How do teachers use technology?

Pew Internet and American Life recently published a report on How Teachers Are Using Technology at Home and in the Classroom. The good news is that teachers seem to be using technology…

Asked about the impact of the internet and digital tools in their role as middle and high school educators, these teachers say the following about the overall impact on their teaching and their classroom work:

  • 92% of these teachers say the internet has a “major impact” on their ability to access content, resources, and materials for their teaching

  • 69% say the internet has a “major impact” on their ability to share ideas with other teachers

  • 67% say the internet has a “major impact” on their ability to interact with parents and 57% say it has had such an impact on enabling their interaction with students

I was surprised how many use phones in the classroom…

  • 73% of AP and NWP teachers say that they and/or their students use their mobile phones in the classroom or to complete assignments

  • 45% report they or their students use e-readers and 43% use tablet computers in the classroom or to complete assignments

The bad news is that there seems to be quite a gap between use in wealthier versus low-income communities…

In addition, they report that there are striking differences in the role of technology in wealthier school districts compared with poorer school districts and that there are clear generational differences among teachers when it comes to their comfort with technology and its use in their classrooms.

Interesting to see the difference between urban and rural teachers…

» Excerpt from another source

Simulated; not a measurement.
{"formula": "Sr3In2P4", "space_group": "Pnnm", "property": "surface energy and band edges", "of": {"face": "(1 0 0)", "termination": "half a plane of Sr, with In at 0.92 Å beneath it as cut"}, "method": {"name": "r²SCAN+rVV10 on a slab, with HSE06 for the band edges that are marked so", "program": "dft", "known_error": "In our tests on ten faces, ionisation energies were on average 0.4 eV off in HSE06 and 0.8 in r²SCAN, and up to 1.1 and 1.7 too low (MgO), and seven faces' affinities 0.3 and 0.4 eV off on average, and up to 0.9 and 1.2; the surface energy is untested."}, "notes": ["The band edges are the crystal's own, and leave out the face's states in the gap.", "The cut leaves half of one plane on each side, and a face that ends in a whole plane can have very different values.", "The cut breaks 7.1 Sr–P (3.01 to 3.24 Å) and 2.9 In–P (2.57 Å) bonds per nm², besides 2.9 Sr–P (3.69 Å) contacts, for the two new faces together.", "The slab is bare and stoichiometric. A learned potential (PET-OMat) chose its cut and starting positions, from which r²SCAN+rVV10 relaxed it, with its middle held. A reconstruction may have been missed."], "caution": "The crystal's structure or ground state is in some doubt; see the notes after the results.", "structure": {"cell": {"a": 6.849, "b": 16.289, "c": 4.297}, "sites": [["Sr", "2a", 0, 0, 0], ["Sr", "4g", 0.2883, 0.1985, 0], ["In", "4g", 0.1341, 0.4146, 0], ["P", "4g", 0.2388, 0.5676, 0], ["P", "4g", 0.2453, 0.8339, 0]], "relaxed_in": "r²SCAN+rVV10", "starting_structure": "a calculated one from the Materials Project", "slab": {"atoms": 108, "thickness_A": 20.5, "surface_cell": {"a": 8.59, "b": 16.29, "gamma": 90.0}}}, "values": {"surface_energy_J_per_m2": 0.74, "ionisation_energy_eV": 3.45, "electron_affinity_eV": 2.47, "ionisation_energy_hse06_eV": 3.61, "electron_affinity_hse06_eV": 2.28, "gap_at_face_eV": 0.81, "filled_surface_states_above_valence_top_eV": 0.17, "tensile_surface_stress_averaged_over_directions_N_per_m": 0.4, "outer_atoms_move_out_from_slab_middle_A": {"Sr": -0.21}}, "ground_state": {"method": "r²SCAN+rVV10", "program": "dft", "energy_above_hull_meV_per_atom": 0, "magnetic_order": "none"}, "notes_on_the_results": {"notes": ["The remaining notes are on the crystal's structure and ground state.", "Learned potentials relaxed some other structures of this formula and put them higher, and DFT didn't calculate them, so one may still be lower.", "At its size, the gap in r²SCAN+rVV10 is typically 20 to 40% too narrow, by our tests, and can be under half the real one."]}, "run_times": {"this_property": ["The learned potential PET-OMat, first guess at the structure, which DFT may not use (18 atoms): 10 s on 4 vCPUs (Intel Xeon).", "The learned potential PET-OMat, screening and relaxations of candidate slabs, 3 runs (at most 128 atoms): from 37 s (1 face) to 11 min (13 faces) on 16 vCPUs (AMD EPYC), summing to 13 min.", "r²SCAN+rVV10 relaxation in a fixed cell, 6 runs (cell with vacuum): from 17 s (18 atoms, 24 k-points, 4 steps) to 1.7 min (108 atoms, 6 k-points, 4 steps) on 16 vCPUs (AMD EPYC), summing to 5.2 min.", "r²SCAN+rVV10 single point, 11 runs: from 7 s (18 atoms, 105 k-points) to 98 s (108 atoms, 8 k-points, cell with vacuum) on 16 vCPUs (AMD EPYC), summing to 5.6 min.", "r²SCAN+rVV10 single point (18 atoms, 12 k-points, cell with vacuum): 22 s on 4 vCPUs (AMD EPYC).", "r²SCAN+rVV10 single point with band energies, 3 runs (cell with vacuum): from 65 s (36 atoms, 35 k-points, bands at 26 k-points) to 3.2 min (108 atoms, 8 k-points, bands at 14 k-points) on 16 vCPUs (AMD EPYC), summing to 6.1 min.", "r²SCAN+rVV10 single point with band energies, 2 runs (18 atoms, bands at 1 k-point): 17 s (30 k-points) and 23 s (64 k-points) on 4 vCPUs (AMD EPYC).", "HSE06 single point with band energies (18 atoms, 30 k-points, bands at 1 k-point): 26 s on 32 vCPUs (AMD EPYC).", "HSE06 single point, 3 runs (cell with vacuum): from 32 s (18 atoms, 12 k-points) to 2.1 min (72 atoms, 2 k-points) on 16 vCPUs (AMD EPYC), summing to 4.2 min.", "Together these used 9.5 vCPU-hours.", "These runs were for 3 cuts of its faces together."]}}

Teachers of the lowest income students are the least likely to say their students have sufficient access to the digital tools they need, both in school and at home. In terms of community type, teachers in urban areas are the least likely to say their students have sufficient access to digital tools IN SCHOOL, while rural teachers are the least likely to say their students have sufficient access AT HOME.

This entry was posted in Digital Divide, education, Research by Ann Treacy. Bookmark the permalink.

About Ann Treacy

I have a Master’s Degree in Library and Information Science. I have been interested or involved in providing access to information through the Internet since 1994, when I worked for Minnesota’s first Internet service provider. I am pleased to be a part of the Blandin on Broadband Team. I also work with MN Coalition on Government Information, Minnesota Rural Partners, and the American Society for Information Science and Technology.

3 thoughts on “How do teachers use technology?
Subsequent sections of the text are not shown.